Congressional Letters

Debarment in Immigration Debate

AGC Urges Congress to Oppose Efforts to Inject Debarment Standards or Procedures Into the Debate Over Immigration Reform

March 5, 2007

Dear Senator/Representative:

The Associated General Contractors of America (AGC) is the largest of the nationwide trade associations of building, highway, heavy, industrial and utility construction contractors.  On behalf of its more than 32,000 members, AGC continues to oppose misguided efforts to inject federal debarment standards into the debate over immigration reform, including Section 249 of the Senate passed version of H.R. 2, the “Fair Minimum Wage Act.”  

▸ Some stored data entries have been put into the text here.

Calculated properties

Crystal  Symmetry  Case  Theory  Remark  Surface energy σ [J m⁻²]
Ga1 In1 Te1  P3m1  (11-20) surface, 10.4 Å slab  WC  doubtful: it includes the strain energy of another functional's geometry  0.4
O7 P1 V3  R3m  (11-20) surface, 8.0 Å slab  r2SCAN+D3(BJ)-ATM  doubtful: it includes the strain energy of another functional's geometry  1.7
Mg1 Pd1 Y1  P-62m  (10-10) surface, 6.4 Å slab  HSE06  doubtful: it includes the strain energy of another functional's geometry  1.2
Ba1 Cu2 Mg1  R-3m  (11-20) surface, 9.0 Å slab  r2SCAN  -  0.7
Cu2 Hf1 Sc3  P4/mmm  (1 1 0) surface, 4.5 Å slab  HSEsol+SOC  doubtful: it includes the strain energy of another functional's geometry  1.4
In4 Pd1  P4/nbm  (0 0 1) surface, 11.6 Å slab  LDA  doubtful: it includes the strain energy of another functional's geometry  0.6
O2 Pb1  Pnma  (1 0 0) surface, 8.1 Å slab  PBEsol  -  0.6
Au1 Ga1 Se2  Pna21  (0 1 0) surface, 8.5 Å slab  LDA  doubtful: it includes the strain energy of another functional's geometry  0.3
Ca1 Mn1 Ru1 Si2  I-4m2  (1 0 0) surface, 6.0 Å slab  r2SCAN  -  1.8
Rb2TlBr3  Immm  (100) surface, 9.5 Å film  AM05  doubtful: it includes the strain energy of another functional's geometry  0.2
Ga1 In2 Mg1  I-4m2  (1 1 0) surface, 4.4 Å slab  PBEsol  -  0.7
Mo1 Si1 Ti1  Pnma  (0 0 1) surface, 8.0 Å slab  r2SCAN+D3(BJ)-ATM  doubtful: it includes the strain energy of another functional's geometry  2.8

Computed values

Q: What does r²SCAN+SOC give for ZrAuCu4 in F-43m (+0.8% equibiaxial strain in (111))?
A: The density of states within about 0.2 eV of the Fermi energy is 0.533 states/eV per atom, the E_strain is 1.626 meV/atom and the average of the two in-plane principal stresses (tension taken as positive) is 2.311 GPa.

Task: estimate the r²SCAN result for TaZrCrRu in P4mm.
Answer: unit-cell parameter a 3.164 Å, c-axis lattice parameter 6.464 Å, volumetric mass density 10.92 g/cm3 and average distance from each atom to its closest neighbor 2.729 Å

Q: What does r²SCAN give for FeIr2Rh2 in Cm (remark: not the ground state)?
A: The magnetic moment per atom is 0.8 μ_B/atom.

Task: estimate the evGW@r²SCAN result for ZnHfO3 in R-3.
Answer: computed electronic band gap 6.5 eV

Q: What does HSE06+D3(BJ) give for Sb2S2Te in R-3m (+1.5% (0001) biaxial strain, out-of-plane dimension fixed)?
A: The computed minimum vertical band gap is 1.275 eV.

Task: estimate the PET-MAD-S 1.6 (machine-learned potential) result for RbKAgAs in P2_1/m.
Answer: bulk elastic modulus 22 GPa

Q: What does r²SCAN+D3(BJ) give for TeSePtS6 in Cm?
A: The electron band mass is 0.56 m0.

Q: What does LDA give for Cs3BO3 in P6_3/m?
A: The formation energy from the elements is -2.1 eV/atom.

Q: What does SevenNet-l3i5 (machine-learned potential) give for CsLi2Sb in Fm-3m (remark: without LO-TO splitting)?
A: The highest-frequency Γ mode without LO–TO splitting is 153 cm⁻¹.

Q: What does optB88-vdW give for W2STeSe2 in Cm?
A: The atomic volume is 22 A^3/atom.

Task: estimate the LDA result for Cd3Zn4Te7 in R3m.
Answer: formation energy from the elements -0.4 eV/atom

Task: estimate the PBEsol result for InB4P3As2 in R3m (6 GPa).
Answer: lowest optical phonon frequency at Γ (imaginary shown as negative) 27.56 cm⁻¹

Q: What does r²SCAN give for BaCaBeN2 in Cmcm?
A: The electron band mass is 0.34 m0.

Q: What does SCAN+rVV10 give for Pb2GeSi7 in R3m (remark: doubtful: it includes the strain energy of another functional's geometry)?
A: The formation energy from the elements is 0.3 eV/atom.

Q: What does r²SCAN+SOC give for KAuS in Pnma?
A: The atomic volume is 31 A^3/atom.
Experiment gives KAuS (Cmcm) a volume of 26.89 Å³/atom (diffraction).

Task: estimate the r²SCAN result for Ti2SnPtS8 in P3m1.
Answer: harmonic average of the effective mass of holes over crystal directions 2.090 m0

Task: estimate the LDA result for Mg2Sb2SeS3I2 in Cm.
Answer: electron band mass 0.31 m0

Task: estimate the PET-OMAD-S (machine-learned potential) result for MgZn4Te2Se3 in Cm.
Answer: bulk elastic modulus 52 GPa

Task: estimate the PBEsol result for ZnCd3Te4 in Amm2 (remark: doubtful).
Answer: average electronic part of the relative permittivity 8.286 and static refractive index n(0) averaged over directions 2.878

Q: What does HSE06 give for SbAsV2O8 in P2?
A: The computed electronic band gap is 3.4 eV.

Task: estimate the rVV10 result for Mo2SnS2Se4 in P3m1.
Answer: lowest optical phonon frequency at Γ (imaginary shown as negative) -57.06 cm⁻¹

Q: What does Stillinger-Weber (force field) give for CdZn3Se4 in P-4m2 (+1.5% equibiaxial strain in (110))?
A: The atomic volume is 24 A^3/atom.

Task: estimate the HSE06 result for Ga2At3 in I4_1/amd (-1.5% equibiaxial strain in (110)) (remark: doubtful).
Answer: density of states within about 0.2 eV of the Fermi energy 0.110 states/eV per atom

Q: What does PET-OMat-S (machine-learned potential) give for Al3PSb2 in Imm2?
A: The lattice thermal conductivity (κxx + κyy + κzz)/3 at room temperature is 29.48 W/m-K and the mean phonon thermal conductivity κph at room temperature, excluding phonon-isotope scattering is 30.16 W/m-K.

Calculated properties

Within PBEsol, Cd2Hg2Mg5ZnSe10 (space group No. 6) is found to have an electron effective mass of 0.08 m_e.
Within PBEsol, Rb4HfTe4 (space group No. 121) is found to have an electron effective mass of 0.86 m_e.
Within r²SCAN, GaB4As2P2Sb (space group No. 1) (remark: doubtful) is found to have an electron effective mass of 0.30 m_e.
Cr2CuAgSbS6 (space group No. 5) was studied in LDA, where its electron effective mass equals 0.47 m_e.
Within PBEsol, Cs2Pt2NiSe4 (space group Fmmm) is found to have an electron effective mass of 1.29 m_e.
Within HSE06, magnesium orthogermanate (space group No. 227) is found to have an electron effective mass of 0.35 m_e.
Within HSE06, Cd2HgZnS4 (space group No. 121) is found to have an electron effective mass of 0.15 m_e.
Within rMS-RPBEl, InAl4P5 (space group No. 82) (remark: doubtful) is found to have an electron effective mass of 0.33 m_e.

| crystal | space group | theory | calculated Eg [eV] |
|---|---|---|---|
| CuBeInS3 | #169 | HSE | 2.26 |
| In2WO6 | #18 | HSE | 4.10 |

The critical but singular purpose of debarment is to advance the government’s interest in efficiently and cost-effectively procuring the goods, services and construction the government requires.  It is widely and well understood that debarment may “be imposed only in the public interest for the government’s protection, and not for purposes of punishment.”  FAR 9.402(b).   To the extent necessary to protect that interest, the Federal Acquisition Regulation (FAR) already provides for the debarment of any current or prospective contractor “that is not in compliance with the Immigration and Nationality Act employment provisions.”  FAR 9.406-2(b)(2).  Indeed, such violations are already on a par with convictions for embezzlement, theft, forgery, bribery, tax evasion and equally egregious behavior.  FAR 9.406-2(a).  Congress should require no more.

In the past, the courts have granted debarring officials the discretion to be “as informal as is practicable.” FAR 9.406-3.  With due regard for the limited purpose of debarment, the courts have not insisted on all of the complex, costly and time-consuming trappings of either civil or criminal litigation.  Section 249 and similar measures threaten to change all of that.  Their punitive nature and purpose are manifest.  If they became law, government contractors would inevitably insist on more procedural protections, and the Due Process Clause of the Fifth Amendment could quickly come into play.  The debarment process, as we know it today, could simply cease to exist.  

Also lost would be the many positive incentives built into the current system.   The FAR now permits debarring officials to consider a host of potentially mitigating factors.  They may, for example, ask whether the contractor had effective standards of conduct, whether it brought the problem to the government’s attention, whether it cooperated with any investigation, whether it paid any fines it was assessed, and whether it took appropriate disciplinary action against the individuals responsible for the problem.  Collectively, these mitigating factors provide a powerful incentive for government contractors to implement pro-active programs to ensure their compliance with all legal requirements.   If Section 249 or similar measures became law, these incentives would disappear, at least insofar as they pertain to the employment provisions of the Immigration and Nationality Act.

Please support good government, and oppose any further efforts to inject debarment standards or procedures into the debate over immigration reform.